Sunday, February 19, 2017

Some thoughts on buying used stuff for boats...

Words, some bad (though much deserved) news for Utah, and a little depressing math...

OK, I'll admit it, at least once every week I check out eBay to see what's for sale in the boat gear category. Partly because you always need something for your boat and partly because it's good to know what stuff is worth.

That said, eBay is no longer the extended yard sale/swap meet it used to be and not really a good place to check prices because the greed has taken hold with a vengeance. Take self-steering gears for instance. You will often see used gears for silly prices. I suppose the fact that most new self-steering gears being stupidly expensive is a factor but still something used really should come with a price that reflects the fact that it used or, in far too many cases, used and abused.

Once upon a time I used to work in a consignment store selling boat gear. It was not a bad job as things go and it did teach me a lot about gear not to have on a boat and how the whole used gear thing actually works in practice. Being a consignment store it also taught a lot more on how not to sell things.
++++++++++++++++++++
* _TASK REQUIREMENTS_:
1 > Use the text on buying used stuff for boats to answer these:
(a) What date does it carry?
(b) How often, at the least, does the writer check out eBay?
(c) Which kind of gear is often seen used "for silly prices"?
2 > List the three things that, according to the text on buying used stuff for boats, the writer learned about while working in a consignment store.

* _EXCERPTED RECORDS_:
++++++++++++++++++++
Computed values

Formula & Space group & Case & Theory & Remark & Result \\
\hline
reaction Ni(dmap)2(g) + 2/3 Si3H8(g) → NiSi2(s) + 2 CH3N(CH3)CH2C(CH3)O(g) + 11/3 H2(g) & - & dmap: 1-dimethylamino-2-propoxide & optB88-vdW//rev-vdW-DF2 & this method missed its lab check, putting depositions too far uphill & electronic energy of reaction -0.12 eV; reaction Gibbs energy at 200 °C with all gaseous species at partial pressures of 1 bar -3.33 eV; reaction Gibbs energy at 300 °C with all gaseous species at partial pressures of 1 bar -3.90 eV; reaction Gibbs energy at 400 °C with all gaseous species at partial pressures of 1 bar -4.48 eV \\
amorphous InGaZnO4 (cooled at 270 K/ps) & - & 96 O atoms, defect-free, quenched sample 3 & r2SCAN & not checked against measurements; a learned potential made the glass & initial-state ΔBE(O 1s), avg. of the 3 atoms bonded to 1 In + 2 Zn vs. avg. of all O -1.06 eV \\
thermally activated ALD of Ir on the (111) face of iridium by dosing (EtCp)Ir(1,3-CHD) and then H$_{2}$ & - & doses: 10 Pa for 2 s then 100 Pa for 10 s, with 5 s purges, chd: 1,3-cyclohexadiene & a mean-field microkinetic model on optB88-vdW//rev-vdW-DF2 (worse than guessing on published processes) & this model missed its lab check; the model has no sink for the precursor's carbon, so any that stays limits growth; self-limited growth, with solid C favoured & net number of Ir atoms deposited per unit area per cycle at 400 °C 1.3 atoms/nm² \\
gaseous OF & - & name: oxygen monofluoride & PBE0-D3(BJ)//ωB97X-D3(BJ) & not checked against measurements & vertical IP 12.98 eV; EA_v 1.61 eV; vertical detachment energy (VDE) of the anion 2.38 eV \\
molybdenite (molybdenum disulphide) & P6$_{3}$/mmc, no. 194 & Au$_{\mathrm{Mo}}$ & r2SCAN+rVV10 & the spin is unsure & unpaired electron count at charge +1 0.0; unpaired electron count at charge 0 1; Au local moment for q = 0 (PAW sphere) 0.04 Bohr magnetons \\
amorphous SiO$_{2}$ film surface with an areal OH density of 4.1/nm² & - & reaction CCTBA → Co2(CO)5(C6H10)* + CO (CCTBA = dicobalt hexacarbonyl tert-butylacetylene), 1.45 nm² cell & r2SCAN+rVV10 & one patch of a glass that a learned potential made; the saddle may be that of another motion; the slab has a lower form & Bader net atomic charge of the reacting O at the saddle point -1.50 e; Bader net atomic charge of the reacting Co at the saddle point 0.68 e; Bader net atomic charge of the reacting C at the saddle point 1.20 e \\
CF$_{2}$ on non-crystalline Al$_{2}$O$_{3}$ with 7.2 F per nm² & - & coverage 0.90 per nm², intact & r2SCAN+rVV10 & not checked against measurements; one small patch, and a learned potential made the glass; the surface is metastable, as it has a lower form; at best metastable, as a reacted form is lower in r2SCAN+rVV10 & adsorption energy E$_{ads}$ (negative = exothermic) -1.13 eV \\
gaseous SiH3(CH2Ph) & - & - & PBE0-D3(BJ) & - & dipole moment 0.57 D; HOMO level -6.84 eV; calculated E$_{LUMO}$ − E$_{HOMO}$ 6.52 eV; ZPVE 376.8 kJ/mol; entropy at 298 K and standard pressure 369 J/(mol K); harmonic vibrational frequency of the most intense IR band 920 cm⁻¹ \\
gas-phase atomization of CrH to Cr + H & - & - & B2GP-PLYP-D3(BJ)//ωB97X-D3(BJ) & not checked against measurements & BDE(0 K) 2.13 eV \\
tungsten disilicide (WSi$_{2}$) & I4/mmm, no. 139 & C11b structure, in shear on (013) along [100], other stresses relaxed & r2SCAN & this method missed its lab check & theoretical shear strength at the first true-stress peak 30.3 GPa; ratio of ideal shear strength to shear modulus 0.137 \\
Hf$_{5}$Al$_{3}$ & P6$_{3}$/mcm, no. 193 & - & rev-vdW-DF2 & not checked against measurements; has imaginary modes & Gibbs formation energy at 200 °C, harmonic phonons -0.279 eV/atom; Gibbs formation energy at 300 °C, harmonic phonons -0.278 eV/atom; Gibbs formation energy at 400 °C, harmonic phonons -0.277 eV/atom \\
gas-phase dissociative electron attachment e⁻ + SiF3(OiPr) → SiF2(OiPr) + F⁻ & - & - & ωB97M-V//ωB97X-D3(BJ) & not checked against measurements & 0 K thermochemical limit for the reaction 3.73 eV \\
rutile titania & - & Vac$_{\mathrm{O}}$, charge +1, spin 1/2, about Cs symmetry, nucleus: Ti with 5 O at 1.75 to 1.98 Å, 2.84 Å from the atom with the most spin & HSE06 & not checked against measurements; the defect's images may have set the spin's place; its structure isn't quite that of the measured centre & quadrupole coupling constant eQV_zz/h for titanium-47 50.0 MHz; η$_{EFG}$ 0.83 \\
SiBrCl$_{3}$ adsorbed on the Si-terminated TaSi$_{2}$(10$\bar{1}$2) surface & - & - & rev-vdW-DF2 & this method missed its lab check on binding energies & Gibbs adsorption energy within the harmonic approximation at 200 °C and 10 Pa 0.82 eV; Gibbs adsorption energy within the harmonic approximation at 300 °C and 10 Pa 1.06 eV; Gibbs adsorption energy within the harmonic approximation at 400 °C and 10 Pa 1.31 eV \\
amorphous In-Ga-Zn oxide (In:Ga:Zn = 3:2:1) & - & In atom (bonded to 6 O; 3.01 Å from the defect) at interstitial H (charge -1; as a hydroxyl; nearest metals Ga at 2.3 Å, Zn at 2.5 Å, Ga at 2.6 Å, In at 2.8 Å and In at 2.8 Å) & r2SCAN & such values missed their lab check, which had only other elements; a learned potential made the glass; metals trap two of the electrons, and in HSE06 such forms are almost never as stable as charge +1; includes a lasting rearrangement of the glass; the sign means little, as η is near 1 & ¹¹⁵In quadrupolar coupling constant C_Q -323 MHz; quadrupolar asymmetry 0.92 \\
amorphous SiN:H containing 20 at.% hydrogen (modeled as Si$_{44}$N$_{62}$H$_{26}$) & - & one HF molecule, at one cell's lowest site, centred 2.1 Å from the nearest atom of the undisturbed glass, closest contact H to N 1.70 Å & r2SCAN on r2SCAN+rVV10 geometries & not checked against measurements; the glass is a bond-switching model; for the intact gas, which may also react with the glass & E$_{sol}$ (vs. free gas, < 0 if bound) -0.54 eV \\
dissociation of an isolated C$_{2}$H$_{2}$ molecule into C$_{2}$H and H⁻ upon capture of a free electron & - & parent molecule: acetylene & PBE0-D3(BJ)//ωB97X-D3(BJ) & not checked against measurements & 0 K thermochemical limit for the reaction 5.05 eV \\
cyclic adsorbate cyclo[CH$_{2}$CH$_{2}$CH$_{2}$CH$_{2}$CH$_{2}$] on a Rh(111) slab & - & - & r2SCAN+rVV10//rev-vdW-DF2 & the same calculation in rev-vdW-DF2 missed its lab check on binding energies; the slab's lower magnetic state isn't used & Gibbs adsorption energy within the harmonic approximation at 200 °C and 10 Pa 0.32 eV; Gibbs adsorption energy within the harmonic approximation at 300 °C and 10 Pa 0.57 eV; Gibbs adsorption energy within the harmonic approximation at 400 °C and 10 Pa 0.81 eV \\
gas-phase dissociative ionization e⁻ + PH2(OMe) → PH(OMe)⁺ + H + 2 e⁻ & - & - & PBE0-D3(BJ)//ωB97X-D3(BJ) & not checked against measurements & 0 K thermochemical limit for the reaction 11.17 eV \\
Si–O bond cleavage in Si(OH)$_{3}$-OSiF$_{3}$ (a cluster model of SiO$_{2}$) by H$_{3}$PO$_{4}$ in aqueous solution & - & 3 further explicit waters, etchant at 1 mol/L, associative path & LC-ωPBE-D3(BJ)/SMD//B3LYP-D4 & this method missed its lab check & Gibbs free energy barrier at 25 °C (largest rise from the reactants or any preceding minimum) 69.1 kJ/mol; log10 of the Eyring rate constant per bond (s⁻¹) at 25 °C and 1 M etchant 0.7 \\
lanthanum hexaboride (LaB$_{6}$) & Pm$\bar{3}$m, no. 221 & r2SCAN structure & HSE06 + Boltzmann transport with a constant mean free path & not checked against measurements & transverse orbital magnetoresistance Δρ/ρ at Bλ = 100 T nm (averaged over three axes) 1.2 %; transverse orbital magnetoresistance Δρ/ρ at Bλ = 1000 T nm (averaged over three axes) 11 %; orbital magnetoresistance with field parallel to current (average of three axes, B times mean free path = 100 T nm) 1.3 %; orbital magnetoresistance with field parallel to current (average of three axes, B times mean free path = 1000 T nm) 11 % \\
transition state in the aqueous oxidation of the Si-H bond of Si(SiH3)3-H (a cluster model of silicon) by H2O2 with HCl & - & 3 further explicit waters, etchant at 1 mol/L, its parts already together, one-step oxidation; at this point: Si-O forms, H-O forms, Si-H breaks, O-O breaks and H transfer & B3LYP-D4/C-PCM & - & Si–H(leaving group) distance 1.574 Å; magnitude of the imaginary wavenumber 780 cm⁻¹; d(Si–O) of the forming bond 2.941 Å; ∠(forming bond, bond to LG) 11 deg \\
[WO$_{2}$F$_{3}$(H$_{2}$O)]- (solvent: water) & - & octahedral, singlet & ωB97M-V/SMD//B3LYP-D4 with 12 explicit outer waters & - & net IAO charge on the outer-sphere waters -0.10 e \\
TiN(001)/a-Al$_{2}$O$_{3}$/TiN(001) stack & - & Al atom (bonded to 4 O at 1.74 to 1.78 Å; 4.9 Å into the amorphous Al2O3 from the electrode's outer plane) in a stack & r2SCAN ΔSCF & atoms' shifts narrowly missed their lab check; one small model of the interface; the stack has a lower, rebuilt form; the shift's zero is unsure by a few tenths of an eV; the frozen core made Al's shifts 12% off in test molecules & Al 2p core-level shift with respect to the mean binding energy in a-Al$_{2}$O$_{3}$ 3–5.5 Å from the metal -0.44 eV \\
++++++++++++++++++++
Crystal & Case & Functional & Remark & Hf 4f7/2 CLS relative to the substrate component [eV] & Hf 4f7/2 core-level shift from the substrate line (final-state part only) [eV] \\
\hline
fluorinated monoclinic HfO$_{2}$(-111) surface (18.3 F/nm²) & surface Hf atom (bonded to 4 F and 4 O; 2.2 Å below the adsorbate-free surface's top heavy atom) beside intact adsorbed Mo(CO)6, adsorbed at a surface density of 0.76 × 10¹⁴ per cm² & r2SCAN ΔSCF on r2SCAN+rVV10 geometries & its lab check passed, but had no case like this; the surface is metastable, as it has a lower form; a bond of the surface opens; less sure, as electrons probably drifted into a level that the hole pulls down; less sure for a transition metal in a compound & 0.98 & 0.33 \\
++++++++++++++++++++
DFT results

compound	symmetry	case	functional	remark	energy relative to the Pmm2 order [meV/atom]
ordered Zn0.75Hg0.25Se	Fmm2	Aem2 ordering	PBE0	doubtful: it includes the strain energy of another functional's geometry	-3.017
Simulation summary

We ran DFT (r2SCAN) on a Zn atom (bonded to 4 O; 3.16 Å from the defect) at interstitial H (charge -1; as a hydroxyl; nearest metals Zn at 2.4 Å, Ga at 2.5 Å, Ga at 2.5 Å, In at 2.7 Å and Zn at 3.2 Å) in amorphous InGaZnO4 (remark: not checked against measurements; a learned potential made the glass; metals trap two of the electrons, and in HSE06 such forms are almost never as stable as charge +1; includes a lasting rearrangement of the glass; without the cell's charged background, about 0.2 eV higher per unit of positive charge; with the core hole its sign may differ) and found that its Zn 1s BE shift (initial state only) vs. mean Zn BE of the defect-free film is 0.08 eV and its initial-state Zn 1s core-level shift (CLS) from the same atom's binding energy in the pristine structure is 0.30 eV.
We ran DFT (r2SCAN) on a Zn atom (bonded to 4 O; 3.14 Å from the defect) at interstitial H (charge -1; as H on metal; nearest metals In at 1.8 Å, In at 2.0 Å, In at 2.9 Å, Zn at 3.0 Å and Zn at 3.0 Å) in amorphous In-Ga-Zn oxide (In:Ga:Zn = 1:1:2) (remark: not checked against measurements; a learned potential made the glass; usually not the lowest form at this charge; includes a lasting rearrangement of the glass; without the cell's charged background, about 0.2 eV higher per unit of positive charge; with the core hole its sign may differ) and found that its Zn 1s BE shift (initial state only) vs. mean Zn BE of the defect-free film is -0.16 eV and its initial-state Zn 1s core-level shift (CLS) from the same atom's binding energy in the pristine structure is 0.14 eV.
++++++++++++++++++++
* _WRITTEN RESPONSES_:
1 >
(a) Sunday, February 19, 2017
(b) Once every week
(c) Self-steering gears

2 >
- Gear not to have on a boat
- How the whole used gear thing actually works in practice
- How not to sell things